> [Instructions for the task]
Search the material for the word "r²SCAN" and copy every line in which it occurs.

> [Dataset records]
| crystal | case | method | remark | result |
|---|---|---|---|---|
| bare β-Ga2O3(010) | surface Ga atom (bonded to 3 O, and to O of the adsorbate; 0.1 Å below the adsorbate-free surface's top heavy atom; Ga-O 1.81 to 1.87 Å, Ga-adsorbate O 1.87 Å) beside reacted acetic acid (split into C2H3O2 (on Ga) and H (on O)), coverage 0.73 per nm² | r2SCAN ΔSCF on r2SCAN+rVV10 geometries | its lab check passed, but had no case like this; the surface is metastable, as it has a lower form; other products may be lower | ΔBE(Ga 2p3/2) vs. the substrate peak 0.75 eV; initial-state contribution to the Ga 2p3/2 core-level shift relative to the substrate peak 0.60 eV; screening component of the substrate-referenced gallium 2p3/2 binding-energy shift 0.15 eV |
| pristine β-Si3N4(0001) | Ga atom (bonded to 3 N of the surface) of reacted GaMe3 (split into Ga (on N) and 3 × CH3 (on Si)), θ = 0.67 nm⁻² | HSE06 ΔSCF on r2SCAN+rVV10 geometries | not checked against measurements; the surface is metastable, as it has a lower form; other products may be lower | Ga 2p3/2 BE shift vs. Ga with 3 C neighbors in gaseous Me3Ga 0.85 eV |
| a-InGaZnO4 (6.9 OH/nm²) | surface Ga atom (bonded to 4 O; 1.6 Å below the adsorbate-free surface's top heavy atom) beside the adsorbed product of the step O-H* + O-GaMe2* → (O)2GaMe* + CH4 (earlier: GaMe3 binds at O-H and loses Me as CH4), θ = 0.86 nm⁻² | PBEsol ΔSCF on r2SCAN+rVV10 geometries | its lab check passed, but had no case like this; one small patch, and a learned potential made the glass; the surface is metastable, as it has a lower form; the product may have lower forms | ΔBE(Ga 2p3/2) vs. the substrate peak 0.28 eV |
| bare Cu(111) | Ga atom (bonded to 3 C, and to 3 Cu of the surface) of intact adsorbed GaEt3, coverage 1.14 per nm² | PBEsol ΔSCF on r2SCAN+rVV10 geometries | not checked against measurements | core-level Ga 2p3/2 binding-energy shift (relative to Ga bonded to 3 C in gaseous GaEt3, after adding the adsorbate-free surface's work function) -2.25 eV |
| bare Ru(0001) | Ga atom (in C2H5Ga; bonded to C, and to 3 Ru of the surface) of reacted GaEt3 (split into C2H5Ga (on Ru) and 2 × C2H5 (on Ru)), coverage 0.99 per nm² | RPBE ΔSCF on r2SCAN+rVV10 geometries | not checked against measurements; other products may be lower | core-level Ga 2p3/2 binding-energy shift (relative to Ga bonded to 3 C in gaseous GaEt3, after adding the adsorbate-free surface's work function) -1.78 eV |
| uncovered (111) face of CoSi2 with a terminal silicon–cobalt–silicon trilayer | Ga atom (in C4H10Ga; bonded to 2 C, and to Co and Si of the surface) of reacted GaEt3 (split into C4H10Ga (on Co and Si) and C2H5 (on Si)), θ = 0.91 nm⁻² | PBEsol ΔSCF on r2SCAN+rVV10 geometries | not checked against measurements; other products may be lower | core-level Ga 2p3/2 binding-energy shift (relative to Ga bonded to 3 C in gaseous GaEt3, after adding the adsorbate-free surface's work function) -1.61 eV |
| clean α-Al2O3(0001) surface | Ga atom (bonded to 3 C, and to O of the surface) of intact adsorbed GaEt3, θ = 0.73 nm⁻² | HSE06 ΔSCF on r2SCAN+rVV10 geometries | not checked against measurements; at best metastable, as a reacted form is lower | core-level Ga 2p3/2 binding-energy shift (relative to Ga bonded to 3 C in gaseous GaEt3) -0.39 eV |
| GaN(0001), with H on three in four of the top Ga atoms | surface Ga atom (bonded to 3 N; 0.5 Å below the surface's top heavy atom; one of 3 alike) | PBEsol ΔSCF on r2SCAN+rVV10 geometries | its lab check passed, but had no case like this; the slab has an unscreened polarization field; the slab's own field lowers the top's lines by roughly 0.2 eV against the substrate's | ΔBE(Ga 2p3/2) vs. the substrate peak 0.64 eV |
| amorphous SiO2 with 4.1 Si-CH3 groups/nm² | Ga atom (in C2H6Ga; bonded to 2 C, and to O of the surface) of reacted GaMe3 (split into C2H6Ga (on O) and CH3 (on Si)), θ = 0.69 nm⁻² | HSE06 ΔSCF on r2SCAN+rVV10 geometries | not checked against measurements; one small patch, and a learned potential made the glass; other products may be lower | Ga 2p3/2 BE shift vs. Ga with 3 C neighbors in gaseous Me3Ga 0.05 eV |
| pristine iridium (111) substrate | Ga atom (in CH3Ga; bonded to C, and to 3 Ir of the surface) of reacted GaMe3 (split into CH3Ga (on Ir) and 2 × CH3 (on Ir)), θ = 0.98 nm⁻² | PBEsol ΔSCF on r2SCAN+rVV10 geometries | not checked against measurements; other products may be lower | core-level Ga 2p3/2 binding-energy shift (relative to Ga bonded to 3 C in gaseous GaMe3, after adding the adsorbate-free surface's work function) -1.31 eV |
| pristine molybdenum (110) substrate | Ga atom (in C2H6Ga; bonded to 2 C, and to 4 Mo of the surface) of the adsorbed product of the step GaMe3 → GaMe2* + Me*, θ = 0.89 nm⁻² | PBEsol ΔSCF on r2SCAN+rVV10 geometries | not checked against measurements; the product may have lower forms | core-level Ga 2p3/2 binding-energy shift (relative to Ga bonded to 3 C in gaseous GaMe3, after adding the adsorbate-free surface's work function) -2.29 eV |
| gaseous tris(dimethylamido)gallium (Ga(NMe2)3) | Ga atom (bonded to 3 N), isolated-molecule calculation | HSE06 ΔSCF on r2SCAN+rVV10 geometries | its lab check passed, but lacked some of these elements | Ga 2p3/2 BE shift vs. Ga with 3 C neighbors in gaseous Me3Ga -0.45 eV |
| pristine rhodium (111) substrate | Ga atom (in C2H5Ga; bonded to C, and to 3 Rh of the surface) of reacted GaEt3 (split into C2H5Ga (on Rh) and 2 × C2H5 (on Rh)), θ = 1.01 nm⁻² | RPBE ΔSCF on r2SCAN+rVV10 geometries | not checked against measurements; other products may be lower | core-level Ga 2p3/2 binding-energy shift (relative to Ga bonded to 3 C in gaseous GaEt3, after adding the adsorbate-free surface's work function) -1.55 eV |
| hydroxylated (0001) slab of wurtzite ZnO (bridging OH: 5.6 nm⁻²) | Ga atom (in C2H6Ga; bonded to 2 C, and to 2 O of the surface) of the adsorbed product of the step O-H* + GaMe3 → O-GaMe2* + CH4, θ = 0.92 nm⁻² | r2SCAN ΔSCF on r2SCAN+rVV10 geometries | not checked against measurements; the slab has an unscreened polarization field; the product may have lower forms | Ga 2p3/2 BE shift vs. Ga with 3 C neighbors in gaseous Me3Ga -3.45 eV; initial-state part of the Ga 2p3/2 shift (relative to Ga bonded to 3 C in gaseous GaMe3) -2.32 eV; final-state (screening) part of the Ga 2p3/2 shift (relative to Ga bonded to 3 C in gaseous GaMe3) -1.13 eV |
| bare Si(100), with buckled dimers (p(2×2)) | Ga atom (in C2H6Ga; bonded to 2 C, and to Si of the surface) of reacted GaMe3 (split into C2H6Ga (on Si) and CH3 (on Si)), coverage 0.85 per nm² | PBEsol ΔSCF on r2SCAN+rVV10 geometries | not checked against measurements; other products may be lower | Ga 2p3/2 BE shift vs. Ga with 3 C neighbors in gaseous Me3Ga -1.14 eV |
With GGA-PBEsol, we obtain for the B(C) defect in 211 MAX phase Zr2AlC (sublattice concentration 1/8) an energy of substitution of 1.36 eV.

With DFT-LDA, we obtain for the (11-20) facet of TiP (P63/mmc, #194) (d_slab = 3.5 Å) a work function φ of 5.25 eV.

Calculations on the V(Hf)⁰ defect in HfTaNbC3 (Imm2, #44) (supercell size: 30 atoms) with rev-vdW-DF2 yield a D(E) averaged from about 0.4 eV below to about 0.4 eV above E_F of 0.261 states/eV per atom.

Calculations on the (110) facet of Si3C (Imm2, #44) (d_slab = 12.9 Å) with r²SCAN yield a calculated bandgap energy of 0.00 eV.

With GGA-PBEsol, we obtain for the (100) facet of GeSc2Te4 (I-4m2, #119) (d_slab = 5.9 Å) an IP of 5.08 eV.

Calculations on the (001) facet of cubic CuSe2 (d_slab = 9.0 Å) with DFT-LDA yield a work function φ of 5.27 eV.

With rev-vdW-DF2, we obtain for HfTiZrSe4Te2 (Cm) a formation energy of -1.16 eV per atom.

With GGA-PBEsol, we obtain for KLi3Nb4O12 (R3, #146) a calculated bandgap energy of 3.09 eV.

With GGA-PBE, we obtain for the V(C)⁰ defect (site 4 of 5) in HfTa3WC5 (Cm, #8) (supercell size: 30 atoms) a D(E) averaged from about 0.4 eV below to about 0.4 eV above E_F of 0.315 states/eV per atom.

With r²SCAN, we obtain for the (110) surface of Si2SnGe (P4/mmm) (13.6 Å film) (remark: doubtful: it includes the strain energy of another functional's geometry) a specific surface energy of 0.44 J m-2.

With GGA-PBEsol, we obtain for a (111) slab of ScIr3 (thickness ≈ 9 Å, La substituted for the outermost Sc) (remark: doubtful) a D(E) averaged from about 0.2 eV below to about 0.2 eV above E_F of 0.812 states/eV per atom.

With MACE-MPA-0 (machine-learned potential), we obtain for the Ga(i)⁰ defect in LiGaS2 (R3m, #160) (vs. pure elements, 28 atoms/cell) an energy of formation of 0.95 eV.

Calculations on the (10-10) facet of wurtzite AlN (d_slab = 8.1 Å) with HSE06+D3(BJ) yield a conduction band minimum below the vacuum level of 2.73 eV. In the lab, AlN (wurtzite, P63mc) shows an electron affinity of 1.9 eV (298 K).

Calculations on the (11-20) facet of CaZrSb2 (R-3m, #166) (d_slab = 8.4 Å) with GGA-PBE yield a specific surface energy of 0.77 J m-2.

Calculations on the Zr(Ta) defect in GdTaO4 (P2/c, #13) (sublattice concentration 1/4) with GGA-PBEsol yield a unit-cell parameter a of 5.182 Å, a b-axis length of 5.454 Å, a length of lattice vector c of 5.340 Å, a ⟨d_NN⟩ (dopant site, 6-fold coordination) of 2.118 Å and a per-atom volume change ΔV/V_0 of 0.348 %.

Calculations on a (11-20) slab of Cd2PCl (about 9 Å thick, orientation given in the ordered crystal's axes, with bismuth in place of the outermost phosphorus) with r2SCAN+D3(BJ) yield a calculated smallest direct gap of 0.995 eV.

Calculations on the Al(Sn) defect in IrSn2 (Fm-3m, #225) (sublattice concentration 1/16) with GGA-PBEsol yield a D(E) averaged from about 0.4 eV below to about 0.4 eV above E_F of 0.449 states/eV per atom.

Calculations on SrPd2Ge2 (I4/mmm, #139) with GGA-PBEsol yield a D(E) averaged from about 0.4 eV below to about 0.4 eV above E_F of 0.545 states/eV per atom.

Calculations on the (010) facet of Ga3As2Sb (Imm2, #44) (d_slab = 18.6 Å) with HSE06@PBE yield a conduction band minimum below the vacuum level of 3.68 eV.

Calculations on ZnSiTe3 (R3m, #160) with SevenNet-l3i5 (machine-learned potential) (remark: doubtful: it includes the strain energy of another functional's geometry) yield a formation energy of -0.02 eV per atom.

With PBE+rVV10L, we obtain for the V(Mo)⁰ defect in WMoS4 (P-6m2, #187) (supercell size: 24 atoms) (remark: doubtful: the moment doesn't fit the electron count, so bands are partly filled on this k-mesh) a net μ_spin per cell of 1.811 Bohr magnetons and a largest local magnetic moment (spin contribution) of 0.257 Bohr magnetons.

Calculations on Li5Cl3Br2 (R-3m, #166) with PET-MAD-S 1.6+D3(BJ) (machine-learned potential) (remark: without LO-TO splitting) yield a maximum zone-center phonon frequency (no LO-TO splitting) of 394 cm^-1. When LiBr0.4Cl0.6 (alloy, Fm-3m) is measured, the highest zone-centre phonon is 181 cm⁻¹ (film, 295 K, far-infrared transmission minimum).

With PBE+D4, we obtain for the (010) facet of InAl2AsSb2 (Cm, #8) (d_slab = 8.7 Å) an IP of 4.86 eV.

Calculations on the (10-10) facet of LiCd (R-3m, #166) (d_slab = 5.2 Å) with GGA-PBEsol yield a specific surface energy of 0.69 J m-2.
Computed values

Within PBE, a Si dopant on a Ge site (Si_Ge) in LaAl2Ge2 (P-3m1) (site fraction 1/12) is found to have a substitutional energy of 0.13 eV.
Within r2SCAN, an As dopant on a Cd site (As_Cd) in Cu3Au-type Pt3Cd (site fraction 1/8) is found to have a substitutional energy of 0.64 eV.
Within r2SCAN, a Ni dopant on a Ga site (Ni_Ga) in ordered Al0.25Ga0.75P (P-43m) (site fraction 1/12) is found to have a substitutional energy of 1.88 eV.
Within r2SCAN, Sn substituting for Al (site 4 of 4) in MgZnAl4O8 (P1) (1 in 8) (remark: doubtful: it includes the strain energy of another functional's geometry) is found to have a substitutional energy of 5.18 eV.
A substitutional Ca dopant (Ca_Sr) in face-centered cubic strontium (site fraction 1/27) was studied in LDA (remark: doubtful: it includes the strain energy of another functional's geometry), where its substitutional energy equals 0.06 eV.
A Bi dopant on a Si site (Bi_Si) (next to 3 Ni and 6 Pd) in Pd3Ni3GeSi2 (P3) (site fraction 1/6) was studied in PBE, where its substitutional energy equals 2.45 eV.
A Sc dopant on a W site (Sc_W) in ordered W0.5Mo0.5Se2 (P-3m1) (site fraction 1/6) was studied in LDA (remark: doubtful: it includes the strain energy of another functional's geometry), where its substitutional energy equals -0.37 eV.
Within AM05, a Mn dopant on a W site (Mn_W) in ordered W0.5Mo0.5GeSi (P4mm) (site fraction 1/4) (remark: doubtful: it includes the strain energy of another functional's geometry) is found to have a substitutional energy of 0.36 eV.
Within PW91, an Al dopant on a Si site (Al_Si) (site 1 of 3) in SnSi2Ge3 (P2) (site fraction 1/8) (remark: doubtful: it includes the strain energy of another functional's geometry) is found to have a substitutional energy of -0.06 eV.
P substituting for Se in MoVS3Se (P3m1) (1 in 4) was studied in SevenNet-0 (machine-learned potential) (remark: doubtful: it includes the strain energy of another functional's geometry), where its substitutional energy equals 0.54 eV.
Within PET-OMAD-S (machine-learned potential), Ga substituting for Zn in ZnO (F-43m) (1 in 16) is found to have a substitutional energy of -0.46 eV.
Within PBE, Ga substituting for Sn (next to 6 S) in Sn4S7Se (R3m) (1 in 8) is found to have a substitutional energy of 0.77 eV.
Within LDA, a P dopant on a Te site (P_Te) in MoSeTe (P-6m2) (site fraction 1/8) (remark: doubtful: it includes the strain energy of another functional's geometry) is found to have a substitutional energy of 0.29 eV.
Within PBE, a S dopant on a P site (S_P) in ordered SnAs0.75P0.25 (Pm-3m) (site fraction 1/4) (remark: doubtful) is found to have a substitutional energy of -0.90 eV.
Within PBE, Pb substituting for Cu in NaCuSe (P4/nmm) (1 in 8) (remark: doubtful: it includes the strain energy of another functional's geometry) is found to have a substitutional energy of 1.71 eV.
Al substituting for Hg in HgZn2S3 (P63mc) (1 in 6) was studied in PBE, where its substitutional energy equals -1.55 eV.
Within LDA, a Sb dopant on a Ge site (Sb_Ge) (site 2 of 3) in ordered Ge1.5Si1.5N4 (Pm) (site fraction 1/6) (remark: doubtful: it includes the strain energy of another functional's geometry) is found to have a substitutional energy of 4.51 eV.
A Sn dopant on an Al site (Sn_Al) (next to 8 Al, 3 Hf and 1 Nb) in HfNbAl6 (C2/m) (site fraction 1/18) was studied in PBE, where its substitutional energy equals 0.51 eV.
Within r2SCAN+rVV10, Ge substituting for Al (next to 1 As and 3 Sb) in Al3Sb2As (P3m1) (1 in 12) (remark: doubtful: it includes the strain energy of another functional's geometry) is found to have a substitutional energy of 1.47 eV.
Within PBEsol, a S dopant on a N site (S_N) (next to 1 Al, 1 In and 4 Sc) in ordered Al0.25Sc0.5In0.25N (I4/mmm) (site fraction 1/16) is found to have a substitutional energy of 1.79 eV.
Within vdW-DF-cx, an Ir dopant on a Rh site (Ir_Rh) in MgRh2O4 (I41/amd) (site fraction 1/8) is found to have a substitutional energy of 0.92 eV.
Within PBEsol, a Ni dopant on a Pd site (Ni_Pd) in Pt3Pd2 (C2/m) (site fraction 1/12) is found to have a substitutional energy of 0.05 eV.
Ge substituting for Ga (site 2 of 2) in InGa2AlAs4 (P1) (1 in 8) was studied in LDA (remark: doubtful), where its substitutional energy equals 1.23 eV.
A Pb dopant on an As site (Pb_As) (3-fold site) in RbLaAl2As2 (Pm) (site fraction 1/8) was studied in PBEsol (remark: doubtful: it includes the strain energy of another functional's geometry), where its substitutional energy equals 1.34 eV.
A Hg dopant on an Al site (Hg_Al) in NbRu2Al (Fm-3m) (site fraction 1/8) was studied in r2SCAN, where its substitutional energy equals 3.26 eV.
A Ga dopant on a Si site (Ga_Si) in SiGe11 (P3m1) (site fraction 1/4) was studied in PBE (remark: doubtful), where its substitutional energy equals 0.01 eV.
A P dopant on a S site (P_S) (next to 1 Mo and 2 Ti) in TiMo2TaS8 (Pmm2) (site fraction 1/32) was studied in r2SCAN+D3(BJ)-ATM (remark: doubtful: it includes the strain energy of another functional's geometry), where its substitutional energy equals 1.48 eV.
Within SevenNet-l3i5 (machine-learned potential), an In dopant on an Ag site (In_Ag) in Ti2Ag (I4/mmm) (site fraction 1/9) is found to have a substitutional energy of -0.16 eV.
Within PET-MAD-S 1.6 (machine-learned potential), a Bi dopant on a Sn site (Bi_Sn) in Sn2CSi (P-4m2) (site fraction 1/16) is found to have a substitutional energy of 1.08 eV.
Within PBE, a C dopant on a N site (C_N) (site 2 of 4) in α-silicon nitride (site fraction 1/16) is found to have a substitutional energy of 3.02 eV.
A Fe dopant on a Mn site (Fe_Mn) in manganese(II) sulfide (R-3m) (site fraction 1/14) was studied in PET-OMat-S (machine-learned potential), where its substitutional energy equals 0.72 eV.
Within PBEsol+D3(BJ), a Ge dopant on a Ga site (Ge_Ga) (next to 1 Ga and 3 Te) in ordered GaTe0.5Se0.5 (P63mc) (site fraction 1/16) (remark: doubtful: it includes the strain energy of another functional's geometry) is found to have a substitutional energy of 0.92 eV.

> [Answer to this exercise]
Calculations on the (110) facet of Si3C (Imm2, #44) (d_slab = 12.9 Å) with r²SCAN yield a calculated bandgap energy of 0.00 eV.
With r²SCAN, we obtain for the (110) surface of Si2SnGe (P4/mmm) (13.6 Å film) (remark: doubtful: it includes the strain energy of another functional's geometry) a specific surface energy of 0.44 J m-2.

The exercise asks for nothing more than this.